Look for the line that has "Co16Si15As (R3) by" in the material below; please repeat it and every line after it, exactly, up to and including the line that has "ferruccite (NaBF4) [Cmcm]", and nothing else.

** Opening MATERIALS PROVIDED block **

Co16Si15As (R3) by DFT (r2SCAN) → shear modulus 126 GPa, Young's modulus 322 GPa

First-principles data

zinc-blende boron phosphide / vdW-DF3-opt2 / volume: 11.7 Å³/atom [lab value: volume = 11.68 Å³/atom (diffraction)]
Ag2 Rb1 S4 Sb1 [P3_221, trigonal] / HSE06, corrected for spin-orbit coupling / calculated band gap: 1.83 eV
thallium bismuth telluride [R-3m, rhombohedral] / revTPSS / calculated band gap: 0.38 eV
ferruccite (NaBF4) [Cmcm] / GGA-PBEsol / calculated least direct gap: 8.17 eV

** Closing MATERIALS PROVIDED block **
** Opening MATERIALS PROVIDED block **

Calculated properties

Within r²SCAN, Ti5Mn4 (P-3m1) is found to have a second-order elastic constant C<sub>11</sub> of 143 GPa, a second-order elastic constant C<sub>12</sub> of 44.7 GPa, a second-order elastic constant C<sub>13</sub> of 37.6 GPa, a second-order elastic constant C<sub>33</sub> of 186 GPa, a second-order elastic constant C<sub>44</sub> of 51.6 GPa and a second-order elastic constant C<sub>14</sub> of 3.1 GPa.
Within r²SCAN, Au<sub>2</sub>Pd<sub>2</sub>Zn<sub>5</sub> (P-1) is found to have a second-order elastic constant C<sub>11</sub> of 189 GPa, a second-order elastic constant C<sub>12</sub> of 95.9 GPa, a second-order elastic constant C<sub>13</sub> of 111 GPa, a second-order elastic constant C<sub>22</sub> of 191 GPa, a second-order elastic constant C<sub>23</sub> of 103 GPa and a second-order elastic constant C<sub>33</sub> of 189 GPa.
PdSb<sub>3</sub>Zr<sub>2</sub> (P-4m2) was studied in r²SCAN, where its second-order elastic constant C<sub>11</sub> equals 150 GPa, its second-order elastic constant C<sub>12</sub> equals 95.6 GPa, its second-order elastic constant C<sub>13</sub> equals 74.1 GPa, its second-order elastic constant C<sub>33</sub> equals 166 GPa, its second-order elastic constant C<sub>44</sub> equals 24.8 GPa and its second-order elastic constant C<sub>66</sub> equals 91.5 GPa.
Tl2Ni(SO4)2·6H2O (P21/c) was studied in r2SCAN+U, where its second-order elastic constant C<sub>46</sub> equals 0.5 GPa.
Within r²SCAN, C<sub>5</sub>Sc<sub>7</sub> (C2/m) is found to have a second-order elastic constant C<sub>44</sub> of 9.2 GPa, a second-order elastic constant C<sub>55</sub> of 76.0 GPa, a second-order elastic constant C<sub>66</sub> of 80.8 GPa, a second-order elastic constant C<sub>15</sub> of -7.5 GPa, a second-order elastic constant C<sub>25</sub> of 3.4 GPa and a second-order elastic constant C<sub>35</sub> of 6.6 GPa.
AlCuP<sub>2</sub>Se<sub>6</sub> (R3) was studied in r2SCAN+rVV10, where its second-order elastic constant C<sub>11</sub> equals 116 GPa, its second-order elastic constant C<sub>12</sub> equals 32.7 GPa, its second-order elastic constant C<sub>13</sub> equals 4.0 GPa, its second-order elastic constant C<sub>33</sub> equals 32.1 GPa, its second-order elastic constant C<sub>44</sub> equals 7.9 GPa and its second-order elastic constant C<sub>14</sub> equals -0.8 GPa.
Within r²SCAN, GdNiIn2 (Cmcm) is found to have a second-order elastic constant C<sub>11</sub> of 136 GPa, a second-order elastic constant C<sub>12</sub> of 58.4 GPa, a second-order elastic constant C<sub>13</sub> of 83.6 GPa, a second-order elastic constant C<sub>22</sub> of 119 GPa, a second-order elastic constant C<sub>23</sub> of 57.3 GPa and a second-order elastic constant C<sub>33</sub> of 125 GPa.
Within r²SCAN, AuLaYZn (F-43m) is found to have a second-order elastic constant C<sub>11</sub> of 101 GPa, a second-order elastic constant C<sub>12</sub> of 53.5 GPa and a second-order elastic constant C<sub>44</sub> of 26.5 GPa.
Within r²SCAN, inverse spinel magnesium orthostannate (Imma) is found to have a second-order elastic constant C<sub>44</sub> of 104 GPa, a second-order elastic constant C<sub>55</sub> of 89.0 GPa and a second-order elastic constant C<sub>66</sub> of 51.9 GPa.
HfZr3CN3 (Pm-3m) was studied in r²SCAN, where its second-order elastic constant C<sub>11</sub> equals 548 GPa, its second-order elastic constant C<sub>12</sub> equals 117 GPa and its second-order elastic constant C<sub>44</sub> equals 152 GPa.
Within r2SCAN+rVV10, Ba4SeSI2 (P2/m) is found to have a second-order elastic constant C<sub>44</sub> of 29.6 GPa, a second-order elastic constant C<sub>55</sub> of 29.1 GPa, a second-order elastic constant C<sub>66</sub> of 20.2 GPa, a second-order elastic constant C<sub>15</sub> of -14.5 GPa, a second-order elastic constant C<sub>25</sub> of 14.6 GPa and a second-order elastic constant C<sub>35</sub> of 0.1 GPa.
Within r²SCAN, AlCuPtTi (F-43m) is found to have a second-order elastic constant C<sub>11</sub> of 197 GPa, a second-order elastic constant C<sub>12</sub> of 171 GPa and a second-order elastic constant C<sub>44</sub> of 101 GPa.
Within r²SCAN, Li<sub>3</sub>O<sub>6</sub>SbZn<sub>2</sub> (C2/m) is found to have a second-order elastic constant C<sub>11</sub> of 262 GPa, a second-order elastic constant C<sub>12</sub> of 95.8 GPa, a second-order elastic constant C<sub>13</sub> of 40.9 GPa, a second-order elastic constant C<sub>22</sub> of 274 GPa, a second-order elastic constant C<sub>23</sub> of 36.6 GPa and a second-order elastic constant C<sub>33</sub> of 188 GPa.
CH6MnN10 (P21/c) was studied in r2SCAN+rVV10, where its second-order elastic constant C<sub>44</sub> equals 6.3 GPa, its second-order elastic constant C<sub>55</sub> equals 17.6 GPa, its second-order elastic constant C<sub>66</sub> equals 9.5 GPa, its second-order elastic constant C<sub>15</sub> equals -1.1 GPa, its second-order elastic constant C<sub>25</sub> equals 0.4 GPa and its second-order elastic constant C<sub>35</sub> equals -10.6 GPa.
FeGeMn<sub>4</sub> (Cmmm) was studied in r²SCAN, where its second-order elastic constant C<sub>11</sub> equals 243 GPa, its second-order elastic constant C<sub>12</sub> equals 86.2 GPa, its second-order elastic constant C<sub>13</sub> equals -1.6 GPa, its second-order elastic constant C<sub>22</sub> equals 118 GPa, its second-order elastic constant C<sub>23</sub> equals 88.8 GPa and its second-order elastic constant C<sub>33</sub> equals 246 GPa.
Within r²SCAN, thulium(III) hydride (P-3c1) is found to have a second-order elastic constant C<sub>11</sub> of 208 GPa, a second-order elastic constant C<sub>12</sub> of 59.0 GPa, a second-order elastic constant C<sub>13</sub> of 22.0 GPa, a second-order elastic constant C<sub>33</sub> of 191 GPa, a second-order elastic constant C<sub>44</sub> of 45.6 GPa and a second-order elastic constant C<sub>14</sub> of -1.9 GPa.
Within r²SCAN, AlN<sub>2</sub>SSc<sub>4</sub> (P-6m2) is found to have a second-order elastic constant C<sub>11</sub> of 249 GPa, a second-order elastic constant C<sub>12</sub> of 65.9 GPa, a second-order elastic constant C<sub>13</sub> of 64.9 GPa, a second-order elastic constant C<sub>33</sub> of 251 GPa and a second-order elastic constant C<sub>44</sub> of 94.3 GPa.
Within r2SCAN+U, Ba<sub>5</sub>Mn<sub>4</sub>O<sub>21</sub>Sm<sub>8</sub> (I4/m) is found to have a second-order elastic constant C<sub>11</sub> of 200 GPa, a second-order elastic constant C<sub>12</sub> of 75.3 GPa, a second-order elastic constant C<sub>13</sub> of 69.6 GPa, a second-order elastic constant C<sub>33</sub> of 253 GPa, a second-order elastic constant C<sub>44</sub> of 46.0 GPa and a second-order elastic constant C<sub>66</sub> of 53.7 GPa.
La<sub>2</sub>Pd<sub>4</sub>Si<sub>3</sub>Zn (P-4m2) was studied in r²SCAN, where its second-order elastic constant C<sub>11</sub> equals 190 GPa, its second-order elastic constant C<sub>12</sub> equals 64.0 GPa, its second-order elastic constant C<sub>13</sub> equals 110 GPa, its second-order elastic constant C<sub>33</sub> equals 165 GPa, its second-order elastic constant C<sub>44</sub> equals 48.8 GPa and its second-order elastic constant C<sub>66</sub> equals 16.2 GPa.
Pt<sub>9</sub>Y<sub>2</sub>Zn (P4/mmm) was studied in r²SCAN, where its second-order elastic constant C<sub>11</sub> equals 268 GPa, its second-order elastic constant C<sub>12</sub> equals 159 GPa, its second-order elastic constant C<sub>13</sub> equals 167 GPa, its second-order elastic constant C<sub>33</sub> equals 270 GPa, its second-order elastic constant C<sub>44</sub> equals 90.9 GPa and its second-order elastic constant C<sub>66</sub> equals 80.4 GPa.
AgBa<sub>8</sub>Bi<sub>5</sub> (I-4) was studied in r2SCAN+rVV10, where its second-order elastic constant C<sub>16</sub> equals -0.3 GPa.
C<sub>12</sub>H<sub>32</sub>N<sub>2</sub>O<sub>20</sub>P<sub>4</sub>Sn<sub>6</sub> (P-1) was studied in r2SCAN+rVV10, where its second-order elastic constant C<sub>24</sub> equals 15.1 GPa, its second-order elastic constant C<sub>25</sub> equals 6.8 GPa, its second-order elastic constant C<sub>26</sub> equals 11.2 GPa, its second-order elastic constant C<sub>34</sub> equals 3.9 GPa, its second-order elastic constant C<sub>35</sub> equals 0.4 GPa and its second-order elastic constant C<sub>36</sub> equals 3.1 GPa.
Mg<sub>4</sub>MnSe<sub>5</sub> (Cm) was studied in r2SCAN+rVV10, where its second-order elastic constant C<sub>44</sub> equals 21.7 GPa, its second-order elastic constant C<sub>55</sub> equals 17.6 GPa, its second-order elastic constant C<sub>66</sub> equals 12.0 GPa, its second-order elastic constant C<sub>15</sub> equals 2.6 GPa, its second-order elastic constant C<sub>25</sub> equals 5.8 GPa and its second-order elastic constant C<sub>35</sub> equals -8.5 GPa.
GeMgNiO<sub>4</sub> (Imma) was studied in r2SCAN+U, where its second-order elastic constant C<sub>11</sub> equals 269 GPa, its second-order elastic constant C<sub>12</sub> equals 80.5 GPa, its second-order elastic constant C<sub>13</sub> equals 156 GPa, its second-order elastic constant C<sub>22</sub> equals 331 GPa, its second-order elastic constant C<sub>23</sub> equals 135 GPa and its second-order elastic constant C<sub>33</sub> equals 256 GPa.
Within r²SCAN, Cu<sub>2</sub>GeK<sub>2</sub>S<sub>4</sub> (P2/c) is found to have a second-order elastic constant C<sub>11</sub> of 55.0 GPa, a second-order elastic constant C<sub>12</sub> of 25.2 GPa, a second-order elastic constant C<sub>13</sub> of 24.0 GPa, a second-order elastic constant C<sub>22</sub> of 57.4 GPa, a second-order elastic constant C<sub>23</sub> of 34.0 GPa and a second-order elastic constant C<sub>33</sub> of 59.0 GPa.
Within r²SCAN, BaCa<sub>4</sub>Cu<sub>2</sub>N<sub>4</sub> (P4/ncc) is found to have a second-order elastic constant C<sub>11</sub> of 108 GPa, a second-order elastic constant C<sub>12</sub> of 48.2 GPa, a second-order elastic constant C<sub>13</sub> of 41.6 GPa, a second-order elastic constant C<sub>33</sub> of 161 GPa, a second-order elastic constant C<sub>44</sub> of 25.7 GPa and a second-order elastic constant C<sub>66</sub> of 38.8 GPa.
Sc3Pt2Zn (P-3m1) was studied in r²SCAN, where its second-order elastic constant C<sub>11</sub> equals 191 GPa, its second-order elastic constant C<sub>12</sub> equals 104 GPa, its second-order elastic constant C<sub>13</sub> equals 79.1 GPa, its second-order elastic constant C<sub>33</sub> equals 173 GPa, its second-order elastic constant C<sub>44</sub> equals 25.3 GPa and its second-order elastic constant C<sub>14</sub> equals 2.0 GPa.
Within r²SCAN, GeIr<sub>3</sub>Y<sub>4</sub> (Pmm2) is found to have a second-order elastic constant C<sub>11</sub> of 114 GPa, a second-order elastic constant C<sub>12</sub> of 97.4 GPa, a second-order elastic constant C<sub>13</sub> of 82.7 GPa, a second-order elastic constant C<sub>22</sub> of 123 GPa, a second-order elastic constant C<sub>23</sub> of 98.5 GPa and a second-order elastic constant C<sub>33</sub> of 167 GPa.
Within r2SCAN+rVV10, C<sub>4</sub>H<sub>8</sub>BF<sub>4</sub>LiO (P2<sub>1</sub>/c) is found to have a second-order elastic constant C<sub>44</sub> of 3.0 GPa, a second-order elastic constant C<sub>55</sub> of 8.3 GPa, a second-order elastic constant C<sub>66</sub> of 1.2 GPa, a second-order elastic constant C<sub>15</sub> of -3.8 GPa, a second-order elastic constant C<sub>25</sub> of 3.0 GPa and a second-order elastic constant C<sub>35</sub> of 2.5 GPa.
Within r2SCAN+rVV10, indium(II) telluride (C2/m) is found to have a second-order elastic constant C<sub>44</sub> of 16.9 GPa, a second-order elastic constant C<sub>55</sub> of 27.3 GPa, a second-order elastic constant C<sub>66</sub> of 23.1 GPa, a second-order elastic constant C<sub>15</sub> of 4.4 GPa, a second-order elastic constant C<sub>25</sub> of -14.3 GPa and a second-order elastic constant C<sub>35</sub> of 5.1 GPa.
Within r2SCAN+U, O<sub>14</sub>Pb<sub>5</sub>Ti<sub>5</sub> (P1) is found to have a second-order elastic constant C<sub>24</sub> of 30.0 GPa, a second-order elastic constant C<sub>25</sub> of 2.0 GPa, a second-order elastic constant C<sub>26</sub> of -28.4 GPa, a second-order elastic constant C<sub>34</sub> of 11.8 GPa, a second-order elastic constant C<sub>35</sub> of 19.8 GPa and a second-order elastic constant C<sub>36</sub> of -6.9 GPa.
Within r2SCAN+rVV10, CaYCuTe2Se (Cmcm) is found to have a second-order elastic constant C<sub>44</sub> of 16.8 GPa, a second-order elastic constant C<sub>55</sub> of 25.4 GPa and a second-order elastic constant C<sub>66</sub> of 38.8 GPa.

** Closing MATERIALS PROVIDED block **

RESULT:
Co16Si15As (R3) by DFT (r2SCAN) → shear modulus 126 GPa, Young's modulus 322 GPa

First-principles data

zinc-blende boron phosphide / vdW-DF3-opt2 / volume: 11.7 Å³/atom [lab value: volume = 11.68 Å³/atom (diffraction)]
Ag2 Rb1 S4 Sb1 [P3_221, trigonal] / HSE06, corrected for spin-orbit coupling / calculated band gap: 1.83 eV
thallium bismuth telluride [R-3m, rhombohedral] / revTPSS / calculated band gap: 0.38 eV
ferruccite (NaBF4) [Cmcm] / GGA-PBEsol / calculated least direct gap: 8.17 eV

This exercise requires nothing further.